Watercolour Washes 101
by Piet van Wyk de Vries
This is they way I do it. There are many ways to do this but you will later find your own way. Here is a good place to start playing.
First, we will put a coat of future on the model. Here is what you need: I use the smaller brush for items like the landing gear, and the bigger one for the skin. They are very soft brushes. Also you need some future (or what ever it is called in your country)
Now I put the brush on the model and I spread the future around. That one dip was enough for the whole side. I brush it until it is spread evenly.
When you ever want to start doing washes with oil paints, you will need more coats, but for me with watercolour I find one or two coats enough. The dull shine helps the watercolour stick.
For this exercise I only put one coat.
I now use the smaller brush to put future on this wheel strut.
I also have some paper towel and cotton buds and some water.
Brush your teeth or eat and apple before proceeding.
I use the dark brown and a little black. I mix them with water like I want. Sometimes you want a lot of water, sometimes very little with the paint. When you experiment you will find your own way.
You can also mess over the lines a bit if you like.
You can then take a dry cotton bud and roll it over the lines you painted while they are still wet or a bit dryer, to remove some paint and get an effect you like.
Sometimes the results are very nice and heavily weathered. Be creative. Don't paint the whole panel line, vary the darkness and dirt amount. If you like, try different things.
Sometimes you want to remove a little of your wash, but you find that the wet cotton bud or paper towel removes too much or all of your hard work.

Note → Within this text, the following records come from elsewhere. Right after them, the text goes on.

Calculated properties

[WC] Fe2Ni (I4/mmm), Cr substituting for Fe, under -2% of biaxial strain in the (001) plane, 25% Cr (remark: doubtful): D(E) averaged from about 0.4 eV below to about 0.4 eV above E_F = 0.991 states/eV per atom, spin polarization near E_F = -37.68 %, net magnetic moment of the simulation cell (spin only) = 5.369 Bohr magnetons, largest local magnetic moment (spin contribution) = 2.279 Bohr magnetons
[DFT (PBEsol)] Zr3Ti3N4 (Cm, No. 8): D(E) averaged from about 0.4 eV below to about 0.4 eV above E_F = 0.618 states/eV per atom
[DFT (PBE)] NiPdSi2 (Pmn21, No. 31), In dopant on a Si site (InSi) (site 2 of 2), 1 out of 16: D(E) averaged from about 0.4 eV below to about 0.4 eV above E_F = 0.295 states/eV per atom
[DFT (PBEsol)] HfMoCN (P3m1), neutral Hf vacancy, 36-atom cell: D(E) averaged from about 0.4 eV below to about 0.4 eV above E_F = 0.327 states/eV per atom
[DFT (PBE)] TiHfGe2Si2 (F222, No. 22), Sc dopant on a Hf site (ScHf), 12.5% Sc-doped: D(E) averaged from about 0.4 eV below to about 0.4 eV above E_F = 0.362 states/eV per atom
[DFT (PBE)] Sn3Si5 (R3m, No. 160), In dopant on a Sn site (InSn) (site 1 of 3), 1 out of 12: D(E) averaged from about 0.4 eV below to about 0.4 eV above E_F = 0.113 states/eV per atom
[WC] In6Au4Rb (P-6m2, No. 187), Cu dopant on an Au site (CuAu) (9-fold site), 12.5% Cu-doped: D(E) averaged from about 0.4 eV below to about 0.4 eV above E_F = 0.335 states/eV per atom
[r2SCAN meta-GGA] HfZrC2 (P4/mmm), O substituting for C (next to 2 Hf and 4 Zr), 6.25% O: D(E) averaged from about 0.4 eV below to about 0.4 eV above E_F = 0.154 states/eV per atom
[r2SCAN+rVV10] TaNbSe2Te2 (P-6m2), Bi substituting for Se, 1 in 8 (remark: doubtful): D(E) averaged from about 0.4 eV below to about 0.4 eV above E_F = 0.773 states/eV per atom
[r2SCAN meta-GGA] AlB2 (P6/mmm, No. 191), Fe dopant on an Al site (FeAl), 1 out of 8: D(E) averaged from about 0.4 eV below to about 0.4 eV above E_F = 0.158 states/eV per atom
[r2SCAN meta-GGA] Sn2GeSi (P3m1), Bi substituting for Sn (next to 4 Sn), 6.25% Bi: D(E) averaged from about 0.4 eV below to about 0.4 eV above E_F = 0.169 states/eV per atom
[GFN1-xTB (tight binding)] Si3C (P-4m2, No. 115), neutral vacancy on the Si sublattice (VSi) (next to 4 Si), 32 atoms per supercell: D(E) averaged from about 0.4 eV below to about 0.4 eV above E_F = 0.085 states/eV per atom
[DFT-LDA] Al2Mg (P-3m1, No. 164), neutral vacancy on the Mg sublattice (VMg), 27 atoms per supercell: D(E) averaged from about 0.4 eV below to about 0.4 eV above E_F = 0.387 states/eV per atom
[r2SCAN meta-GGA] Cu2BaAs2 (I4/mmm, No. 139), Sb dopant on an As site (SbAs), 1 out of 10: D(E) averaged from about 0.4 eV below to about 0.4 eV above E_F = 0.434 states/eV per atom
[DFT (PBE)] GaBSb2 (R3m, No. 160), neutral vacancy on the Sb sublattice (VSb) (next to 1 B and 3 Ga), 28 atoms per supercell: D(E) averaged from about 0.4 eV below to about 0.4 eV above E_F = 0.173 states/eV per atom
[WC] Cd3Ta (P4/mmm, No. 123), Ti dopant on a Ta site (TiTa), biaxial ε_∥ = +0.5% on (001), doping level 1/8: D(E) averaged from about 0.4 eV below to about 0.4 eV above E_F = 0.443 states/eV per atom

Then you breathe on the model like when you clean your glasses. This is why you must brush your teeth, otherwise your model will stink
After you breathe on it, wipe it quickly with a dry paper towel. This way you only remove a little paint at a time, and you can control your effect.
I don't have to wipe the gear if it is not necessary. Let's move on to the tail.
I will do a different wash here. First I fill the panel lines with paint.
I then use the thin brush again with some thicker paint (a different shade here) to fill in some of the rivet lines.
Remember, you don't have to use this technique on wings only. You can use any technique on any part. You be the artist and decide.
Now I use a paper towel to wipe the tail. The towel can be dry or a little wet. You can wipe right away or wait a bit for the wash to dry. The longer you wait the more that wash will "stick". Experiment with this and remember that if you screw up you just take a big brush with a lot of water and a wet towel and wipe it all off.
Now I take a wet cotton bud and remove any parts I still want gone. Here I am wiping between the rivet lines, to make it cleaner and nicer.
But maybe I am still not finished.
I still want some more definition on the control surface, so I paint the line in nice and dirty.
I then roll a dry cotton bud over it to soak up some wet paint, but not all.